» **Assignment**: When a line of the material has the word "quadrupolar" in it, copy that line.

Source material Start Marker

Calculated properties

ordered Mg<sub>0.2</sub>Zn<sub>0.8</sub>O (#12), -1.5% equibiaxial strain in (001)
functional: r²SCAN
remark: without LO-TO splitting
highest Γ-point phonon frequency: 535 cm^-1

perovskite lanthanum vanadite (#62)
functional: r²SCAN+rVV10
largest local magnetic moment (spin contribution): 1.804 Bohr magnetons
observed: ordered moment = 1.2 μB (for V)

Sb<sub>2</sub>FeGaO<sub>6</sub> (#146)
functional: PBEsol+U
calculated energy band gap: 1.82 eV

InBPAs (#25)
functional: GGA-PBEsol
ΔE<sub>f</sub>: 0.13 eV per atom

SnGeSe2, sheet, +3.2% uniaxial strain in its plane, at right angles to a shortest lattice vector
functional: GGA-PBEsol
remark: without LO-TO splitting
highest Γ-point phonon frequency: 224 cm^-1

CoCuSn<sub>2</sub> (#187), -1% uniaxial strain parallel to [11-20]
functional: LDA
volume: 16.8 Å^3/atom

RuCo<sub>3</sub>Ni (#160)
functional: r²SCAN+rVV10
net magnetic moment μ: 1.32 μB/atom

BaCu<sub>2</sub>O<sub>2</sub> (#141), -3% equibiaxial strain in (100)
functional: PW91
electron effective mass m*: 0.34 m_0

NiCu (#221)
functional: MACE-MPA-0 (machine-learned potential)
total energy with respect to the CuPt structure type: 75.82 meV atom⁻¹

yttrium oxide (Y<sub>2</sub>O<sub>3</sub>) (#167)
functional: GGA-PBE
electron effective mass m*: 0.50 m_0

BaNCTeCl (#11), +2.4% equibiaxial strain in (100)
functional: mBJ
remark: doubtful
direction-averaged hole mass m<sub>h</sub> (harmonic mean): 2.165 m_0

PdAu<sub>3</sub> (#139), -0.75% uniaxial strain parallel to [001]
functional: EAM (force field)
volume: 16.4 Å^3/atom

cubic sodium tungstate
functional: GGA-PBE
volume: 14.1 Å^3/atom
observed: volume = 13.59 Å³/atom (298 K, diffraction)

Si3CGe2 (I-4m2)
functional: GGA-PBE
lattice parameter a: 3.655 Å
lattice constant c: 15.81 Å
density: 3.798 g/cm³
mean NN distance: 2.213 Å

MoSSe (P3m1)
functional: PBE+D3(BJ)
volume: 18.5 Å^3/atom

InAl<sub>2</sub>Sb<sub>3</sub> (#156)
functional: PET-MAD-S 1.6 (machine-learned potential)
compression modulus: 48 GPa

tetragonal barium titanate (#99), -1% uniaxial strain parallel to [001]
functional: GW (G0W0 from LDA)
calculated min. direct gap: 3.909 eV
observed: unstrained BaTiO3 (tetragonal, P4mm): smallest direct gap = 3.13 eV (single crystal, 298 K, from k^2 extrapolation, optical absorption edge)

ZrNb<sub>2</sub>N<sub>3</sub> (#12)
functional: r²SCAN
N(E) within ~0.4 eV of E<sub>F</sub>: 0.314 states/eV per atom

WMoGe<sub>2</sub>Si<sub>2</sub> (#38), +1% equibiaxial strain in (001)
functional: r²SCAN
remark: doubtful
N(E) within ~0.2 eV of E<sub>F</sub>: 0.100 states/eV per atom

In<sub>2</sub>BAsSb<sub>2</sub> (#156)
functional: GGA-PBE
remark: doubtful
elastic modulus C<sub>11</sub>: 56.45 GPa
elastic modulus C<sub>12</sub>: 50.95 GPa
elastic modulus C<sub>13</sub>: 31.16 GPa
elastic modulus C<sub>33</sub>: 106.5 GPa
elastic modulus C<sub>44</sub>: 21.25 GPa
arithmetic mean of the Voigt and Reuss shear moduli: 13.87 GPa

Sn2GeSi (P-4m2), +1% uniaxial strain along [110]
functional: r²SCAN
average lateral strain: -0.287 %

ordered In<sub>1.5</sub>Al<sub>0.5</sub>O<sub>3</sub> (#146), -1.6% equibiaxial strain in (0001)
functional: LDA
calculated min. direct gap: 2.122 eV

carbon dioxide (CO<sub>2</sub>) (#15)
functional: GGA-PBEsol
volume: 7.7 Å^3/atom
observed: CO2 (Pa-3): volume = 14.82 Å³/atom (150 K, diffraction)

Cd3HgTe4 (Pm), +3% uniaxial strain along [010]
functional: GGA-PBE
longest center-to-vertex distance in the Cd coordination polyhedron: 2.881 Å
average lateral strain: -1.004 %

Ni<sub>9</sub>GaAl<sub>2</sub> (#123), +3% uniaxial strain parallel to [100]
functional: GGA-PBE
remark: doubtful
N(E) within ~0.4 eV of E<sub>F</sub>: 0.844 states/eV per atom
spin polarization around the Fermi energy: -30.42 %

Pt<sub>3</sub>Au (#221)
functional: r²SCAN
N(E) within ~0.2 eV of E<sub>F</sub>: 0.982 states/eV per atom

CsRbPt<sub>3</sub>S<sub>4</sub> (#63)
functional: MACE-MPA-0+D3(BJ) (machine-learned potential)
compression modulus: 38 GPa

Ti2MoN3 (Immm), at 8 GPa
functional: GGA-PBE
volume: 9.5 Å^3/atom

WMoRuO<sub>9</sub> (#99)
functional: GGA-PBE
N(E) within ~0.4 eV of E<sub>F</sub>: 0.301 states/eV per atom

GePb<sub>3</sub> (#115), at 3 gigapascals
functional: SCAN
N(E) within ~0.2 eV of E<sub>F</sub>: 0.231 states/eV per atom

PdAu<sub>3</sub>Sn (#156), -0.75% equibiaxial strain in (0001)
functional: GGA-PBE
volume: 20.2 Å^3/atom

cubic gallium nitride, +2.25% uniaxial strain parallel to [001]
functional: PBE0@PBE
calculated min. direct gap: 3.281 eV
observed: unstrained GaN (cubic, F-43m): band gap = 3.3 eV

Computed values

Task: estimate the r2SCAN+rVV10 result for monoclinic BaSrPb2I8 (P2/m, No. 10).
Answer: shortest Pb–I distance 3.22 Å, shortest Sr–I distance 3.25 Å and shortest Ba–I distance 3.40 Å

Task: estimate the r2SCAN+rVV10 result for rhombohedral Ca7SBr12 (R-3, No. 148).
Answer: effective mass of holes in the a–b plane 2.9 m₀ and m*h,∥c 4.2 m₀

Q: What does r2SCAN+rVV10 give for C3H6BiI2NS2 (C2/c)?
A: The occupation n_2p per N atom is 2.8, the centroid of the occupied N 2p PDOS (E_VBM = 0) is -5.06 eV, the occupation n_1s per H atom is 0.6, the centroid of the occupied H 1s PDOS (E_VBM = 0) is -5.22 eV, the occupation n_6s per Bi atom is 2.0 and the centroid of the occupied Bi 6s PDOS (E_VBM = 0) is -9.66 eV.

Q: What does r2SCAN meta-GGA give for tetragonal Ta4NbRh5 (P4/mmm, No. 123)?
A: The ρλ figure of merit along the worst transport axis is 8.24 ×10⁻¹⁶ Ω m².

Task: estimate the r2SCAN meta-GGA result for monoclinic VAuGa (C2/m, No. 12).
Answer: occupation n_4p per Ga atom 2.4 and DOS-weighted average of E − EF over occupied Ga 4p states -3.85 eV

Task: estimate the r2SCAN+rVV10 result for tetragonal Sr8P5H (I-4, No. 82).
Answer: mean Bader atomic volume of strontium 20.7 Å3, mean Bader atomic volume of phosphorus 40.1 Å3 and mean Bader atomic volume of hydrogen 22.1 Å3

Q: What does r2SCAN meta-GGA give for monoclinic LaPtO3 (P2_1/m, No. 11)?
A: The ΔEf is -2.14 eV per atom.

Task: estimate the r2SCAN meta-GGA result for W3Al (Cmcm).
Answer: D(EF) with spin-orbit interaction 0.24 per eV per atom and E_coh with spin-orbit coupling 6.60 eV per atom

Q: What does r2SCAN meta-GGA give for V2Co2Zn (P4/mbm)?
A: The Vzz at the V nucleus is 3.71 ×10²¹ V/m², the EFG asymmetry (V) is 0.50, the V quadrupolar coupling magnitude is 4.66 MHz, the max. NQR freq. (V) is 0.973 MHz, the Vzz at the Co nucleus is 2.77 ×10²¹ V/m² and the EFG asymmetry (Co) is 0.28.

Task: estimate the r2SCAN+rVV10 result for full-Heusler Na2TlSb.
Answer: mean Bader charge on sodium atoms 0.80 e, mean Bader charge on thallium atoms -0.10 e and mean Bader charge on antimony atoms -1.50 e

Task: estimate the r2SCAN meta-GGA result for orthorhombic La2Ir2Cu (Immm, No. 71).
Answer: ρλ figure of merit along the worst transport axis 22.9 ×10⁻¹⁶ Ω m²

Task: estimate the r2SCAN meta-GGA result for La3Rh4In7 (C2/m).
Answer: average volume per atom 22.7 A^3/atom

Task: estimate the HSE06 hybrid DFT result for CaBiFe2O6 (R3).
Answer: theoretical bandgap 0.33 eV

Q: What does r2SCAN meta-GGA give for recoil-free γ-ray resonance absorption by antimony-121 in tetragonal MgCu4Sb2 (P4_2/mnm, No. 136)?
A: The Sb isomer shift δ (vs. InSb) is 1.11 mm/s, the antimony nuclear quadrupole coupling e²Qq is -6.20 mm/s, the Vzz at the Sb nucleus is 14.1 ×10²¹ V/m² and the EFG asymmetry (Sb) is 0.60.

Q: What does r2SCAN meta-GGA give for Ti4CoRh (P4/mmm)?
A: The average volume per atom is 14.8 A^3/atom.

Q: What does r2SCAN meta-GGA give for cubic WFe4Pd (F-43m, No. 216)?
A: The imaginary part of the interband dielectric function at 0.5 eV is 46, the imaginary part of the interband dielectric function at 0.75 eV is 73, the imaginary part of the interband dielectric function at 1 eV is 59, the imaginary part of the interband dielectric function at 1.25 eV is 46, the imaginary part of the interband dielectric function at 1.5 eV is 34 and the imaginary part of the interband dielectric function at 2 eV is 27.

Q: What does r2SCAN meta-GGA give for tetragonal YAgIn5 (P4/mmm, No. 123) (remark: metallic, and in good metals electrons carry most of the heat)?
A: The electron thermal conductivity ke at 300 K (WF law) is 36 W m⁻¹ K⁻¹, the B/G ratio is 3.16, the longitudinal sound velocity is 3.35 km s⁻¹, the shear wave velocity is 1.58 km s⁻¹, the Debye velocity is 1.78 km s⁻¹, the characteristic Debye temperature Θ is 182 K and the theoretical minimum κL is 0.43 W m⁻¹ K⁻¹.

Task: estimate the r2SCAN meta-GGA result for ScHf2N3 (P-3m1).
Answer: Fermi-level density of states 0.24 per eV per atom

Q: What does r2SCAN+rVV10 give for C16H13BBrNO2 (P21)?
A: The E_hull is 265 meV per atom, the E_coh per atom is 5.21 eV per atom and the mass density is 1.68 g/cc.

Q: What does r2SCAN meta-GGA give for cubic Yb2Ru2O7 (Fd-3m, No. 227)?
A: The PDOS(EF) of ytterbium 5d orbitals per eV per atom of Yb is 0.031, the PDOS(EF) of ytterbium 4f orbitals per eV per atom of Yb is 3.42, the PDOS(EF) of ruthenium 4d orbitals per eV per atom of Ru is 0.74 and the PDOS(EF) of oxygen 2p orbitals per eV per atom of O is 0.14.

Q: What does r2SCAN meta-GGA give for tetragonal GdNi2B2C (I4/mmm, No. 139)?
A: The mean Bader atomic volume of gadolinium is 14.9 Å3, the mean Bader atomic volume of nickel is 11.8 Å3, the mean Bader atomic volume of boron is 6.5 Å3 and the mean Bader atomic volume of carbon is 13.6 Å3.

Task: estimate the r2SCAN+rVV10 result for orthorhombic CeCmPo6 (Amm2, No. 38).
Answer: D(EF) with spin-orbit interaction 0.32 per eV per atom

Q: What does r2SCAN+rVV10 give for orthorhombic Sm8CrTe13Cl (Cmc2_1, No. 36)?
A: The Cl quadrupolar coupling magnitude is 6.39 MHz and the max. NQR freq. (Cl) is 3.51 MHz.

Task: estimate the r2SCAN meta-GGA result for tetragonal Y2Ir3ZnGe4 (P-4m2, No. 115).
Answer: occupation n_4d per Y atom 2.1, DOS-weighted average of E − EF over occupied Y 4d states -2.68 eV, occupation n_5d per Ir atom 8.2, DOS-weighted average of E − EF over occupied Ir 5d states -3.05 eV, occupation n_3d per Zn atom 9.9 and DOS-weighted average of E − EF over occupied Zn 3d states -7.81 eV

Source material End Marker

» **Output of the exercise**:
A: The Vzz at the V nucleus is 3.71 ×10²¹ V/m², the EFG asymmetry (V) is 0.50, the V quadrupolar coupling magnitude is 4.66 MHz, the max. NQR freq. (V) is 0.973 MHz, the Vzz at the Co nucleus is 2.77 ×10²¹ V/m² and the EFG asymmetry (Co) is 0.28.
A: The Cl quadrupolar coupling magnitude is 6.39 MHz and the max. NQR freq. (Cl) is 3.51 MHz.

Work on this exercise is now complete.